The most recent iteration of Documenta was embroiled in controversy. Four days into the festival’s opening in June 2022, allegations of antisemitism were lobbied against Documenta 15 and its curators, the Indonesian collective ruangrupa, over the inclusion of a large banner by Taring Padi. The artwork, a commentary on Indonesia’s violent dictatorship, depicted hundreds of military figures, including one of a pig dressed as an Israeli national intelligence officer and another donning fangs, a black hat with a Nazi emblem, and the sidelocks often worn by Orthodox Jewish individuals.
Early into the show’s run, a display featuring works by Palestinian artists was vandalized, prompting over 100 affiliates of the exhibition to issue a collective statement condemning the incident as a racist attack.
Last year, in the wake of October 7, Documenta’s administration lambasted ruangrupa after two members of the collective “liked” pro-Palestine posts on Instagram. Documenta’s response concerned artists and other members of the cultural community who have observed Germany’s worsening surveillance and suppression of speech critical of Israel.
Beckwith was selected by Documenta 16’s second finding committee, assembled this summer after the initial finding committee withdrew en masse in November 2023 following the resignation of Mumbai-based curator and writer Ranjit Hoskoté. Hoskoté was also accused of antisemitism amid the resurfacing of his signature on a petition likening Zionism to Hindutva (Hindu nationalism) in 2019.
Acknowledging the controversies in the lead-up to her appointment, Beckwith told the New York Times that her curatorial method will be different from the previous curators’ approach. “Every exhibition is a deep collaborative practice for me with artists,” she told the paper. “So there are no surprises.”
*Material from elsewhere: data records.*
# Output of a DFT surrogate for known or invented materials

When vanadium (110)/Ta-terminated ditantalum nitride (10−11) (ε-Fe2N structure) is calculated with ML-r2SCAN+rVV10, the separation between the metal and substrate slabs is 1.56 Å.
We ran ML-r2SCAN+rVV10 on cadmium (0001)/magnesium oxide (001) (rock salt structure) and found that its separation between the metal and substrate slabs is 3.13 Å.
When niobium (110)/magnesium oxide (110) (rock salt structure) is calculated with ML-r2SCAN+rVV10, the separation between the metal and substrate slabs is 2.24 Å.
When iron (110)/lanthanum oxyorthosilicate (100) (X1 oxyorthosilicate structure) is calculated with ML-r2SCAN+rVV10, the separation between the metal and substrate slabs is 2.05 Å.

# Machine-learning estimates for real and hypothetical materials (not simulated directly)

formula	method	remark	ideal work of separation [J/m^2]
film of orthorhombic SiS$_2$(010) on tetragonal HfO$_2$(100), coincidence cell 2	ML-r2SCAN+rVV10	this method failed a lab check	0.37
film of cubic GaSb(111)A on cubic Lu$_2$O$_3$(110)	ML-r2SCAN+rVV10	this method failed a lab check	0.92
I41/amd MoB(001) on R-3m Ba2NF(10-14)	ML-r2SCAN+rVV10	this method failed a lab check	1.43
film of trigonal BaMg$_2$P$_2$(0001) on cubic AlAs(110), coincidence cell 2	ML-r2SCAN+rVV10	this method failed a lab check	0.82
film of hexagonal MoTe$_2$(0001) on tetragonal Ba$_2$HfS$_4$(001)	ML-r2SCAN+rVV10	this method failed a lab check	0.35
film of cubic Ca(100) on rhombohedral Y$_2$C(0001)	ML-r2SCAN+rVV10	this method failed a lab check	1.32
film of cubic RhSi(100) on fcc Al(111)	ML-r2SCAN+rVV10	this method failed a lab check	2.41
film of orthorhombic CuTe(001) on cubic Si(100)	ML-r2SCAN+rVV10	this method failed a lab check	0.75
film of CsCl-type HoHg(100) on rhombohedral Cs$_2$O(0001)	ML-r2SCAN+rVV10	this method failed a lab check	0.32
film of fcc Pb(110) on orthorhombic GeS(100)	ML-r2SCAN+rVV10	this method failed a lab check	0.45
film of cubic Ar(111) on rock-salt MgO(100)	ML-r2SCAN+rVV10	this method failed a lab check	0.15
film of cubic Mo$_3$Ga(100) on tetragonal ZnSiAs$_2$(110)	ML-r2SCAN+rVV10	this method failed a lab check	2.65
film of hexagonal WB$_2$(0001) on cubic Si(111), coincidence cell 2	ML-r2SCAN+rVV10	this method failed a lab check	4.10
film of orthorhombic PdSi(011) on tetragonal ZnGa$_2$S$_4$(100), coincidence cell 2	ML-r2SCAN+rVV10	this method failed a lab check	1.02
film of cubic Ir(111) on monoclinic In$_2$Ge$_2$O$_7$(010)	ML-r2SCAN+rVV10	this method failed a lab check	1.67
film of trigonal NiTe$_2$(0001) on C40 TaGe$_2$(0001)	ML-r2SCAN+rVV10	this method failed a lab check	1.43
film of CsCl-type TmTl(110) on cubic Rb$_2$S(111)	ML-r2SCAN+rVV10	this method failed a lab check	0.49
film of cubic GaAs(110) on tetragonal TiAl(001)	ML-r2SCAN+rVV10	this method failed a lab check	3.09
film of tetragonal HgCdTe$_2$(100) [zincblende (110)] on orthorhombic ZnSb(100)	ML-r2SCAN+rVV10	this method failed a lab check	0.55
film of fcc Pt(111) on tetragonal RbAgO(101)	ML-r2SCAN+rVV10	this method failed a lab check	1.00
film of fcc Co(100) on orthorhombic SrHfO$_3$(010)	ML-r2SCAN+rVV10	this method failed a lab check	1.72
film of cubic SrF$_2$(110) on orthorhombic BiInO$_3$(100)	ML-r2SCAN+rVV10	this method failed a lab check	0.76
film of body-centered tetragonal In(001) on tetragonal TeO$_2$(101)	ML-r2SCAN+rVV10	this method failed a lab check	0.59
film of tetragonal Hf$_3$Si$_2$(110) on spinel ZnAl$_2$S$_4$(110)	ML-r2SCAN+rVV10	this method failed a lab check	2.46
film of tetragonal BiOCl(001) on SmS(100) [Fm$\bar{3}$m]	ML-r2SCAN+rVV10	this method failed a lab check	0.82
film of cubic Rb$_3$AuO(110) on α-BiNbO$_4$(110)	ML-r2SCAN+rVV10	this method failed a lab check	1.02
R-3m Sr2NI(10-14) on I222 Ag2BaSnSe4(010)	ML-r2SCAN+rVV10	this method failed a lab check	0.45
P42/mnm MgF2(100) on Fm-3m Cs2ZrCl6(110)	ML-r2SCAN+rVV10	this method failed a lab check	0.27
film of C49 ZrSi$_2$(021) on tetragonal MgH$_2$(100)	ML-r2SCAN+rVV10	this method failed a lab check	1.06
film of cubic BP(110) on trigonal HfSe$_2$(0001)	ML-r2SCAN+rVV10	this method failed a lab check	0.25
film of cubic RbBr(100) on trigonal CaSb$_2$O$_6$(10$\bar{1}$2)	ML-r2SCAN+rVV10	this method failed a lab check	0.47
film of tetragonal Ga$_2$AsP(001) [zincblende (100)] on cubic Si(100), coincidence cell 2	ML-r2SCAN+rVV10	this method failed a lab check	1.83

Hailing from Chicago, Beckwith holds a graduate degree from the Courtauld Institute of Art in London, and went on to become a Critical Studies Fellow through the Whitney Museum of American Art’s independent study program before joining the Studio Museum in Harlem as an associate curator. After working closely with Thelma Golden for years, Beckwith returned to Chicago in 2011 as the associate curator at the city’s Museum of Contemporary Art, and was promoted to senior curator in 2018, having co-curated the first major survey for Howardena Pindell at the museum. She joined the Guggenheim in 2021.